When setting out to write a memoir, it’s easy to waste a lot of time – or even to stop yourself completely – by listening to the internal voices that say, ‘Who do you think you are, writing all this about yourself? Whoever’s going to be interested?’ But there is absolutely no point trying to pacify the haters – including those that live inside your head. By definition, you’re writing for readers who are sympathetic to you. The haters didn’t even get past the title. There’s nothing people love more than fossicking through the details of other people’s lives – their family conflicts, their intimate triumphs.

2. Remember easily

The best exercise I know, for getting started writing about the past, is based on Joe Brainard’s 1970 memoir I Remember. In this charming cult classic, every widely spaced paragraph starts with the words ‘I remember’. The exercise is to pick one small part of your life – perhaps a place, perhaps a person – and to begin writing using Brainard’s form. Don’t worry about chronology. Just let each memory prompt the next. Leave the sorting out for later.

3. Be Sensational

When you’re trying to transport any reader into your story, whether it’s invented or true, you need to be specific. Not about dates and times, but about textures, smells, associations and physical reactions. It may seem trivial, but it makes a big difference whether you were wearing a grey or a red jumper when that life-changing news arrived.
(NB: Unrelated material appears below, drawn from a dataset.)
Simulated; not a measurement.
{"formula": "BaMgNiF6", "space_group": "P-31c", "property": "orbital make-up of the electronic states", "method": {"name": "r²SCAN+U (U = 2.4 eV on Ni), with Löwdin's projections of the states", "program": "our DFT code", "known_error": "In our tests on eleven compounds of Cr to Ni, VASP's U, which acts on other orbitals than our DFT code's, gave the d states 1 to 9 points more of the valence edge, in one made the lowest empty state another band's, and moved the d states' centre up by up to 0.4 eV and the anion's p down by up to 0.6 in the five where those were compared, while another choice of orbitals often changes a share by 10 to 60% of itself."}, "notes": ["Our DFT code projects the states on free atoms' orbitals, made orthogonal by Löwdin's method, and our own script averages over energy, so counts and shares are approximate.", "A shell's centre is the mean energy of the middle 80% of its filled states, over all its element's atoms, and its marks are the means around their 10% and 90% points. Its count includes its share of the bonds, so a formally empty shell has one too.", "What a shell has below the lowest energy that is counted, as in the 2s bands of N, O and F, is left out, so its count can be short.", "Energies are from the valence-band top, and states are counted down to −12 eV, or −17 for Ba 5p. A shell may have gaps between its marks, so its centre is a mean and needn't be a level. Weight in a distant band can pull a mark far out, and the centre too.", "The U lowers the filled states of the shell that it acts on and raises the empty ones, so these figures depend on its size.", "The shares of the highest filled and the lowest empty state are means over any states that are degenerate with them. Those within 0.3 eV can differ, since a flatter band nearby can outweigh that state.", "The rest of the states lies in shells that aren't named, such as most elements' outer s, or in no orbital, as between the atoms. Most metals' empty p shells aren't projected on, so their neighbours' counts and shares take in part of that weight.", "The empty d shell of Ba is projected on for the shares, and not for the counts.", "The d shell of Ba is wide enough to take in part of the neighbours' states, so its weight in the filled states can be too high.", "These states are calculated without spin–orbit coupling, which would split Ba 5p.", "The remaining notes are on the crystal's structure and ground state.", "In our tests on five chlorides and bromides, the gap in r²SCAN with a U was up to 1.5 eV too narrow. We have tested no fluoride, whose gap may be several eV too narrow.", "r²SCAN+U can choose the wrong magnetic order, or give one to a crystal that really has none."], "caution": "The crystal's structure or ground state is in some doubt; see the notes after the results.", "structure": {"cell": {"a": 5.296, "c": 11.162}, "sites": [["Ba", "2b", 0, 0, 0], ["Mg", "2c", "1/3", "2/3", 0.25], ["Ni", "2d", "2/3", "1/3", 0.25], ["F", "12i", 0.0032, 0.3791, 0.1502]], "relaxed_in": "r²SCAN+U (U = 2.4 eV on Ni)", "starting_structure": "a calculated one from the Alexandria database"}, "values": {"filled_shells": {"Ba 5p": {"electrons_per_atom": 6.0, "centre_eV": -9.54, "lower_mark_eV": -9.6, "upper_mark_eV": -8.2}, "Ni 3d": {"electrons_per_atom": 8.1, "centre_eV": -1.36, "lower_mark_eV": -4.3, "upper_mark_eV": 0.0}, "F 2p": {"electrons_per_atom": 5.8, "centre_eV": -2.6, "lower_mark_eV": -4.0, "upper_mark_eV": -1.3}}, "shares_within_0.3_eV_of_the_valence_band_top_percent": {"Ni 3d": 68, "F 2p": 31, "the rest": 1}, "shares_within_0.3_eV_of_the_conduction_band_bottom_percent": {"Ni 3d": 88, "F 2p": 8, "Ba 5d": 1, "the rest": 2}, "shares_of_the_highest_filled_state_percent": {"Ni 3d": 77, "F 2p": 22, "the rest": 1}, "shares_of_the_lowest_empty_state_percent": {"Ni 3d": 88, "F 2p": 7, "Ba 5d": 3, "the rest": 2}, "other_spins_edge_below_the_valence_band_top_eV": 0.12, "other_spins_edge_above_the_conduction_band_bottom_eV": 0.49, "top_and_bottom_have_opposite_spins": false}, "ground_state": {"method": "r²SCAN+U", "program": "our DFT code", "energy_above_hull_meV_per_atom": 28, "magnetic_order": "ferromagnetic", "kind_of_order_is_decided_in_this_method": false}, "notes_on_the_results": {"notes": ["The highest energy at which Ba 5p holds most of the states is −9.43 eV, and the next band begins 4.75 eV above that.", "The remaining notes are on the crystal's structure and ground state.", "The magnetic order is undecided, since the lowest states are too close to rank with confidence."]}, "run_times": {"this_property": ["Our DFT code, r²SCAN+U single point with density of states, 2 runs (18 atoms, 108 k-points, 720-point k-mesh for the density of states, spin-polarised): 37 to 38 s each on 16 vCPUs (AMD EPYC).", "Of these, the runs added for the analysis of the shells (methods run: r²SCAN+U) used 9.9 vCPU-minutes.", "Of these, the runs added for the analysis of the band edges (methods run: r²SCAN+U) used 10 vCPU-minutes.", "A calculation may also rest on runs that weren't added for it."]}}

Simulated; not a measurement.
{"material": "amorphous Zn₆₀In₄₀ oxide", "nominal_atomic_percent": {"In": 18.18, "O": 54.55, "Zn": 27.27}, "how_its_cells_were_made": "The learned potential PET-MAD-S 1.6 cooled 6 melts of about 99 atoms (starting temperature 2600 to 3300 K) at 57 to 190 K/ps, with its pressure corrected to DFT's, to 45% of their starting temperature, and then to 300 K in a few ps. VASP, in r²SCAN+rVV10 without spin, then relaxed each glass's atoms and volume at 0 K. Springs kept the hot anions from pairing. So fast a quench leaves more disorder than a real glass has, and the composition may really crystallise or unmix.", "cell": "Number 5 of 6. One cell's values scatter about the glass's.", "atoms_in_the_cell": {"In": 18, "O": 54, "Zn": 27}, "structure": {"method": "A learned potential's quench, last relaxed in r²SCAN+rVV10 by our DFT code.", "cubic_cell_side_angstrom": 10.748, "positions_angstrom": {"In": [[7.41, 1.43, 0.28], [5.84, 0.27, 6.94], [7.46, 2.52, 5.48], [2.17, 0.49, 8.23], [1.33, 0.5, 2.33], [0.8, 2.54, 5.45], [6.84, 7.68, 2.48], [5.13, 8.01, 5.15], [0.16, 8.36, 8.12], [6.11, 4.38, 0.49], [7.88, 7.23, 10.36], [9.43, 1.79, 7.83], [6.73, 4.97, 4.29], [3.92, 2.94, 3.44], [7.79, 7.0, 7.15], [9.4, 2.33, 2.69], [3.13, 8.45, 7.19], [2.55, 5.72, 6.09]], "O": [[8.25, 6.34, 3.5], [0.72, 4.67, 5.56], [0.07, 9.72, 1.47], [9.35, 10.54, 7.03], [7.59, 4.94, 6.26], [1.73, 6.92, 7.79], [3.21, 4.27, 7.48], [4.59, 6.84, 6.95], [0.68, 10.19, 9.3], [5.64, 3.9, 9.27], [5.72, 9.18, 3.36], [9.61, 9.26, 4.27], [9.23, 3.9, 8.38], [0.88, 2.07, 7.57], [4.37, 9.81, 5.97], [0.91, 7.67, 10.3], [7.97, 0.67, 2.19], [1.39, 9.69, 6.78], [3.34, 7.55, 2.0], [10.63, 4.07, 2.45], [7.15, 2.04, 7.51], [4.54, 0.92, 3.09], [9.42, 6.02, 0.41], [7.82, 3.33, 3.57], [6.4, 9.76, 8.44], [0.04, 1.22, 3.96], [6.39, 6.37, 0.87], [2.9, 7.54, 5.1], [5.51, 6.5, 3.77], [8.79, 0.74, 9.68], [4.96, 4.24, 2.16], [6.97, 0.51, 5.14], [9.79, 6.88, 6.43], [1.98, 9.94, 3.85], [2.9, 4.82, 3.99], [7.99, 3.41, 0.54], [0.96, 4.39, 10.1], [7.12, 8.31, 5.77], [4.16, 1.36, 7.51], [5.51, 8.86, 0.58], [2.46, 2.37, 1.96], [5.43, 3.35, 5.06], [0.37, 6.95, 3.07], [9.5, 2.78, 5.92], [8.92, 8.14, 8.78], [2.79, 2.01, 5.08], [5.41, 1.14, 10.61], [2.76, 1.97, 9.75], [3.77, 5.93, 10.05], [2.86, 10.36, 1.06], [8.44, 8.4, 1.32], [3.38, 9.56, 8.99], [10.65, 1.71, 1.07], [6.94, 6.12, 8.81]], "Zn": [[1.89, 6.13, 9.71], [3.95, 5.88, 2.73], [9.71, 4.8, 6.51], [9.16, 9.83, 2.46], [1.02, 5.14, 3.59], [9.72, 7.3, 4.52], [3.64, 1.38, 0.74], [2.01, 8.03, 3.41], [2.02, 9.22, 10.52], [10.58, 7.68, 1.18], [9.25, 5.39, 2.2], [4.51, 7.28, 0.31], [8.29, 9.85, 5.56], [0.42, 10.11, 5.13], [3.48, 0.16, 4.64], [8.27, 9.96, 8.56], [6.34, 0.32, 3.3], [4.82, 5.64, 8.46], [4.04, 2.94, 6.36], [4.62, 2.32, 9.13], [1.12, 3.31, 0.94], [7.26, 4.06, 8.14], [1.88, 3.43, 8.69], [9.69, 4.46, 10.12], [4.25, 9.43, 2.05], [10.37, 0.17, 10.69], [5.11, 9.96, 9.84]]}}, "density": {"method": "The volume that VASP's r²SCAN+rVV10 gave after the learned potential's quench.", "known_error": "It was 4% from the measured density (root mean square) in 45 oxide glasses and dense films.", "g_per_cm3": 6.28}, "thermal_conductivity": {"method": "Calculated by the harmonic theory of Allen and Feldman, in r²SCAN+rVV10 without spin, by our plane-wave PAW DFT code. That relaxed the cell's atoms again at its volume, to 0.003 eV/Å, and found its force constants by perturbation theory, at 500 eV and Γ. They were interpolated to 4×4×4 wavevectors, with the long-ranged forces of the Born charges. A mode's diffusivity sums its couplings to the others by the heat flux, and we gave that sum's delta function a Gaussian's standard deviation of 0.97 meV, which is four spacings of the lower half of the modes. The modes have Bose–Einstein statistics, and the structure is frozen at every temperature. Anharmonicity, the long free paths of sound waves, any electrons' heat and a film's interfaces are left out.", "known_error": "It usually reads low, and it failed its check on films. For about 55 bulk oxide glasses at room temperature, it gave a median 0.8 of the measured value, and 0.65 to 1.1 for eight in ten. About a quarter of those were measured as diffusivities, which we multiplied by our own heat capacities. For 19 oxide and nitride films the median was 0.8 too, but that range was 0.5 to 1.6, and it predicted the changes between one laboratory's films no better than assuming none. In–Zn and In–Ga–Zn oxides read 0.45 to 0.75, and no oxide of Hf or Zr could be checked. Other temperatures are nearly unchecked, and the cold values can be much lower still, as Si₃N₄'s was at 100 K.", "at_300_k_w_per_m_k": 0.784, "along_x_y_and_z_at_300_k_w_per_m_k": [0.788, 0.776, 0.787], "by_temperature_w_per_m_k": {"100 K": 0.466, "150 K": 0.598, "200 K": 0.686, "250 K": 0.744, "300 K": 0.784, "400 K": 0.831, "500 K": 0.856, "600 K": 0.87}}, "dielectric_response": {"method": "Perturbation theory in r²SCAN+rVV10 by our DFT code, on a shifted 2×2×2 mesh, with the ions' part from the harmonic modes at Γ. One soft mode can dominate that part in a cell.", "known_error": "These weren't themselves checked against measurements. In 356 oxide cells both constants were a median 2% above those of a method in VASP, whose static constant erred by about 25% against measured oxides. That one was 1.6 to 1.8 times too high for five of nine films with much La or Zr, and only 0.4 to 0.6 of the four highest measured constants, those of Nb₂O₅, SrTa₂O₆, LaLuO₃ and a bismuth borate.", "electronic_dielectric_constant": 4.54, "static_dielectric_constant": 15.3, "mean_born_charges_e": {"In": 3.2, "O": -2.13, "Zn": 2.12}}, "notes_on_the_results": {"remarks": ["1 of the 6 melts showed Bragg peaks at first, and ended amorphous only when cooled again, faster."]}, "run_times": ["r²SCAN+rVV10 relaxation, perturbation theory with a field and Allen–Feldman sums in our DFT code (99 atoms): 667 s on 16 vCPUs (AMD EPYC)."]}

Unless you tell the reader it was red, they won’t know, and in their imagination, you’ll be wearing colourless clothes.

4. Be Quirky

Whilst writing my memoir, Wrestliana, I came across a useful concept: quirk historicism. It dates from the 2010s, and refers to ‘the recent tendency of music scholars… to avail themselves of objets trouvés and historical micronarratives’. In other words, going small in the writing, and letting the quirky detail stand for the whole. Bruce Chatwin’s In Patagonia is a great example of this. Here’s another example: My great-great uncle worked for years as a country vet in Shropshire, but you’ve already lost interest in him. However, he was also the first man in the world to fit a wooden leg on a cow.

5. Try Anything

My most recent memoir-type-thing is called A Writer’s Diary. It’s a year in my life and my life in a year. True but also fictional. I’m releasing an entry every day on Substack, and it will be published as a book by Galley Beggar Press on January 1st 2023. Looking back, I realise that I started writing a book before I knew it was a book. If I’d known, I probably never would have started. Sometimes the best, most intense writing you can do seems, at the time, to have no obvious outlet. You don’t even know that it is anything as recognisable as a memoir. It’s just words that seem important. But that freedom from expectation can open the way to unselfconscious new forms.